Here are some more valuable thoughts from Hillsdale College's Imprimis magazine: New Thinking Needed on National Defense. There's no pay wall.
A smattering of semi-random quotes. Emphasis mine.
This raises the question of how we can spend so much on our national security but still have a military that seems so woefully underprepared for a major conflict.
[PGM=“precision guided munitions”] A key lesson of the Ukraine War is that when we deploy certain types of PGMs, such as anti-tank missiles or man-portable air-defense systems like Stinger missiles, it takes years to manufacture new ones. We have also learned that the tooling needed to produce various types of PGMs no longer exists—indeed, in some cases entire factories have been dismantled. This means that if we want more PGMs, we will have to start from scratch.
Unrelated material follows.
Simulation summary

When trigonal AlBaSiH (P3m1) is calculated with PBE, the density ρ is 3.79 g/cc, the energy above the lowest-energy combination of other phases is -67 meV/atom and the cohesive energy is 3.49 eV atom⁻¹. When CdAs2 (Pna21) (gap: HSE06, wavelength: 589, thickness: 500) is calculated with r2SCAN+rVV10 with independent particles and HSE06's gap, the spread of the absorption onset energy E_onset between polarisations is 0.31 eV, the absorption coefficient at 589 nm is 11.94 per μm, the theoretical maximum solar cell efficiency for a film 500 nm thick is 26.5 % and the high-frequency dielectric constant ε∞ in the independent-particle approximation is 10.11. When CdAs2 (I4122) is measured, the electronic permittivity is 10 (high-frequency reflectivity). We ran PBEsol on C15 Ni2Ca (Fd-3m) (compare: elements) and found that its GGA-PBEsol atomic volume is 14.70 Å^3/atom, its E_f (PBEsol) is -0.179 eV atom⁻¹ and its highest PBEsol on-site magnetic moment is 0.00 μB. When trigonal IrFeLaO6 (P312) is calculated with r2SCAN+U, the average volume per atom is 13.4 Å^3/atom. When SrGaPbH (P3m1) is calculated with r2SCAN, the net spin moment is 0.00 μ_B/atom. We ran r2SCAN+rVV10 on Ni3TlGeS2 (R-3m) and found that its average volume per atom is 15.4 Å^3/atom. We ran PBE on tetragonal Ru2YGe2 (I4/mmm) and found that its density ρ is 8.07 g/cc, its energy above the lowest-energy combination of other phases is -66 meV/atom, its cohesive energy is 5.67 eV atom⁻¹ and its DOS(EF) is 0.55 per eV per atom. We ran r2SCAN on MnFeCo (Pnma) and found that its average volume per atom is 12.3 Å^3/atom. When monoclinic TaSbO3 (C2/m) is calculated with PBEsol, harmonic, the lowest Γ-point optical phonon frequency (PBEsol, negative if imaginary) is -13 1/cm, the ω_max(Γ) (PBEsol, no NAC) is 861 1/cm, the PBEsol frequency of the softest cell-doubling mode (negative values denote imaginary modes) is -14 1/cm, the largest imaginary phonon frequency from PBEsol (shown as negative, 0 if none) is -14 1/cm and the maximum phonon frequency (PBEsol) is 880 1/cm. We ran HSE06 on RbK4NaO3 (P4/nmm) and found that its computed smallest valence-to-conduction band separation at the same k-point is 3.16 eV. We ran r2SCAN on orthorhombic Al3Ni2La (Cmcm) and found that its density ρ is 5.54 g/cc, its energy above the lowest-energy combination of other phases is -22 meV/atom, its cohesive energy is 4.66 eV atom⁻¹ and its DOS(EF) is 0.42 per eV per atom. We ran r2SCAN+U on monoclinic V2Cr3O10 (Cm) and found that its computed smallest valence-to-conduction band separation at the same k-point is 0.15 eV. When rhombohedral W2Ta4C3N3 (R-3m) is calculated with r2SCAN, the E_form is -0.68 eV atom⁻¹. When CdCO3 (P-62c) is calculated with r2SCAN, the net spin moment is 0.00 μ_B/atom. We ran r2SCAN on monoclinic ThPbRb2F8 (Pm) and found that its E_form is -3.51 eV atom⁻¹. We ran the learned potential PET-MAD, at its own relaxed structure and not DFT's on triclinic RbSb4F13 (P1) and found that its MLIP-relaxed volume is 17.78 Å^3/atom, its E_f (MLIP energies, MLIP-relaxed geometries) is -2.537 eV atom⁻¹ and its ΔE_MLIP vs. competing phases (all phases MLIP-relaxed) is 45 meV/atom. Experiment gives RbSb4F13 (I4/m) a volume of 16.92 Å³/atom (diffraction). When cubic TaLi3S4 (P-43m) is calculated with HSE06, the net spin moment is 0.00 μ_B/atom. We ran r2SCAN+U+rVV10 on rhombohedral cesium sodium iron chloride (R3m) and found that its average volume per atom is 27.7 Å^3/atom. Measurements on Cs2NaFeCl6 (Fm-3m) find a volume of 27.64 Å³/atom (300 K, diffraction). We ran r2SCAN+rVV10 on monoclinic BiSrNaO3 (Cc) and found that its E_form is -2.03 eV atom⁻¹. When orthorhombic Pt3NdSi2 (Imma) is calculated with r2SCAN, the average volume per atom is 17.3 Å^3/atom. When triclinic S2O2Cl6 (P-1) is calculated with r2SCAN+D4, the computed band gap is 3.19 eV. When alpha-barium aluminum pentafluoride is calculated with r2SCAN, the average volume per atom is 13.9 Å^3/atom. In experiments on BaAlF5 (P212121), the volume is 13.55 Å³/atom (diffraction). When TiPt2 (Immm) is calculated with r2SCAN, the net spin moment is 0.00 μ_B/atom. We ran r2SCAN on hexagonal Sn3IrRh2Y3 (P-62m) and found that its E_form is -0.93 eV atom⁻¹. We ran r2SCAN+U on rhombohedral NiPbSr3O6 (R-3c) and found that its net spin moment is 0.00 μ_B/atom. When tetragonal potassium ferrate(V) (I-42m) is calculated with r2SCAN+U, the E_form is -1.45 eV atom⁻¹. We ran r2SCAN+rVV10 on monoclinic Cr2MgO2Cl4 (P21/c) and found that its computed band gap is 1.63 eV. When orthorhombic IrRhNb (Pnma) is calculated with r2SCAN, the E_form is -0.57 eV atom⁻¹. When rhombohedral Mo2Ta3Zr6C9 (R-3m) (no spin) is calculated with r2SCAN, the average volume per atom is 12.9 Å^3/atom. We ran r2SCAN on rhombohedral thulia (R-3c) (remark: 4f moments left out) and found that its net spin moment is 0.00 μ_B/atom. We ran r2SCAN on NaCuTe (P4/nmm) and found that its net spin moment is 0.00 μ_B/atom. When monoclinic Co4CaO5 (C2/m) is calculated with r2SCAN+U, the largest atomic magnetic moment is 2.58 μB, the Js is 0.00 T and the lowest energy among non-FM spin configurations, referenced to FM is -43 meV per magnetic atom.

One of the key vulnerabilities of our defense and high-tech infrastructure is that the technology on which it relies is routinely stolen by foreign countries, especially China.... Despite various efforts to hinder or put a stop to this, cyber theft has become a huge business and is tremendously damaging to America’s national security. Until very recently, we have done virtually nothing about this cyber espionage. The thieves are almost never punished. All we do is complain while our enemies bleed us dry.
An important thing we learned very early on in the Ukraine War was that the incredibly expensive tanks we gave to the Ukrainians were defenseless against very inexpensive FPV drones. [In Yemen,] when the Iranian-backed Houthis started firing drones at ships in the Red Sea, what was the U.S. response? For each $30,000 Iranian drone we shot down, we employed two $2 million missiles.
Recently, by the way, forces on the ground in Ukraine have found that relatively inexpensive shotgun technology is proving more effective against drones than previously tried methods.
We need new thinking...about national defense. A guiding principle of that new thinking must be that the defense budget is not inexhaustible.